I have a matrix which is change with time. Let me denote it as A(t). I know t=0 it is A(0) and I know t=1 it is A(1). A is symmetric positive semi-definite matrix. What I want to do is find the "geodesic path" for the matrix A(t) give A(0) and A(1). As far as I know, it seems need some Riemannian Geometry knowledge, but I haven't learned about Riemannian Geometry. Does anyone knows about the idea about how to get the geodesic path? Or recommend some papers or other materials which consider about this problem. Thanks very much!
Update: What if A have the manifold structure that A = B*C, where A is n*n, B is n*r and C is r*n? That means A is determined by B and C, and we can factorize B(0), C(0) from A(0), and B(1) C(1) from A(1). What I did is: as A = B*C, then A(i,j) = \sum_{k}B_{ik} * C_{kj} Denote B_{ik}*C_{kj} ad A(i,j,k), then A(i,j) = \sum_{k}A(i,j,k) To calculate the geodesic path of matrix A, what I did is calculate the geodesic path of A(i,j,k). This is solved by calculate the geodesic path on the 3-D surface of z = xy. After I calculated every A(i,j,k), I get the matrix of A(t). What I want to know is: does the matrix calculated in this way is really the "geodesic" matrix of A(t)? If it is, how to prove that my calculation is the right method? If not, how to get it?

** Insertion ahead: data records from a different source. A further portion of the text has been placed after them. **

First-principles data

With r2SCAN+rVV10, we obtain for a top Ga atom (originally bonded to 3 F and 2 O) carrying 1 OiPr (the surface has 1 F fewer) on fluorinated β-Ga₂O₃(010) with 11.6×10¹⁴ F/cm² (simulation cell with a 1.37 nm² cross-section parallel to the surface) (remark: the surface is metastable, as it has a lower form) a Bader charge of the Ga atom of 2.06 e, a total Bader charge of the ligands of -0.53 e, an outward displacement of the Ga atom of 0.04 Å, a length of the Ga atom's shortest bond to the surface of 1.86 Å and a number of the Ga atom's remaining bonds to the surface of 4.
Calculations on a top Ga atom (originally bonded to 5 F) on fivefold site on the (01-12) surface of GaF₃ (simulation cell with a 2.01 nm² cross-section parallel to the surface) with r2SCAN+rVV10 yield a Bader charge of the Ga atom of 2.23 e and a length of the Ga atom's shortest bond to the surface of 1.83 Å.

[rev-vdW-DF2] reaction cyclo[CH(SiCl)CHCHCHCH]* → cyclo[CH(Si)CHCHCHCH]* + Cl* on Mo/Si-terminated tetragonal MoSi2(110) (remark: the saddle is mainly another motion than the bond's breaking): Cl-Si bond length in the transition state (breaking bond) = 2.20 angstrom, transition-state imaginary-mode wavenumber with immobile slab atoms, sign dropped = 29 cm^-1, net atomic Bader charges summed over the adsorbate in the transition state = -0.39 e, ZPE difference between transition state and initial state = 0.00 eV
Formula & Space group & Functional & Result & experiment \\
\hline
tetragonal Sr₃BaSb₂O & #107 & r2SCAN+rVV10 & formation energy from the elements -1.9 eV/atom & - \\
orthorhombic InSr₃P₃ & #62 & r2SCAN+rVV10 & crystallographic density Dx 4.08 g/cm^3; E_hull (compound itself excluded from the hull) -29 meV/atom; E_coh 3.90 eV/atom & density 4.06 g/cm³ (orthorhombic, X-ray density) \\
hexagonal GaHf₂C & #194 & DFT (r2SCAN) & shear elastic modulus 110 GPa; Young's modulus 265 GPa & - \\
CsGdSiS4 & P212121 & DFT (r2SCAN) & shear elastic modulus 14 GPa; Young's modulus 34 GPa & - \\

hexagonal vanadium nitride (VN) in #187, vacancy-mediated migration of copper, substituting for V, as a complex with a vacant V site | PBEsol on r2SCAN geometries (remark: not checked against measurements; a structure wasn't relaxed in its final electronic state; activation energies built on it missed their lab check) | E_m in the (001) plane: 2.39 eV | upper-bound activation energy for migration in three dimensions: 3.17 eV | peak energy of the highest impurity–vacancy exchange step, measured from the most strongly bound impurity–vacancy pair: 1.37 eV
lone copper atom adsorbed on the (331) plane of its own fcc crystal (Cu), larger simulation cell, 180 sites, ideal bulk termination | RPBE (remark: the same calculation in r2SCAN missed its lab check) | E_m∥, migration barrier in the [-110] direction: 0.30 eV | hopping barrier across [-110]: 0.70 eV
cubic ruthenium aluminide (RuAl) in #221, vacancy-mediated migration of zinc, on the Ru sublattice, in a pair with one Ru vacancy | r²SCAN (remark: not checked against measurements; an upper bound; activation energies built on it missed their lab check) | activation energy for migration in three dimensions: 2.40 eV | peak energy of the highest impurity–vacancy exchange step, measured from the most strongly bound impurity–vacancy pair: 1.93 eV
TaSi2 in P6222, Si migration by the vacancy mechanism, self-diffusion | RPBE on r2SCAN geometries (remark: not checked against measurements; activation energies built on it missed their lab check) | E_m in the (001) plane: 0.67 eV | upper-bound activation energy for migration in three dimensions: 0.80 eV
polar orthorhombic hafnium oxide in #29, diffusion of interstitial nickel, path: the lowest for long-range travel along one line, charge +2 | r²SCAN (remark: not checked against measurements) | barrier height for migration: 2.29 eV | migration volume (positive if pressure raises the barrier): -0.4 Å^3
C in Fd-3m, Ni migration by the interstitial mechanism, path: the lowest for long-range travel, charge 0 | GGA-PBEsol | barrier height for migration: 0.28 eV
orthorhombic iridium monosilicide (IrSi) in #62, silicon interstitial | r²SCAN (remark: this method missed its lab check on diffusion in compounds; the perfect crystal would probably distort at 0 K; the crystal distorts easily, so it may depend on the cell) | activation energy for migration along [010]: 0.66 eV | activation energy for migration along [001]: 0.66 eV
zincite (zinc oxide), migration of the Ti_Zn–V_Zn pair, path: the lowest for long-range travel within one plane, charge 0 | HSE06 (remark: not checked against measurements) | barrier height for migration: 1.73 eV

One natural metric on the space of positive semi-definite matrices is just the Euclidean metric on this cone in $\Bbb R^{n(n+1)/2}$. That is, the set of symmetric $n\times n$ matrices is naturally an $\frac{n(n+1)}2$-dimensional vector space, and the positive semi-definite matrices $K$ form a convex cone in this space: If $A\in K$, $cA\in K$ for $c\ge 0$, and if $A,B\in K$, then $A+B\in K$.
Using the standard Euclidean metric on $K\subset\Bbb R^{n(n+1)/2}$, the shortest path joining any two matrices in $K$ will be the straight line segment joining them.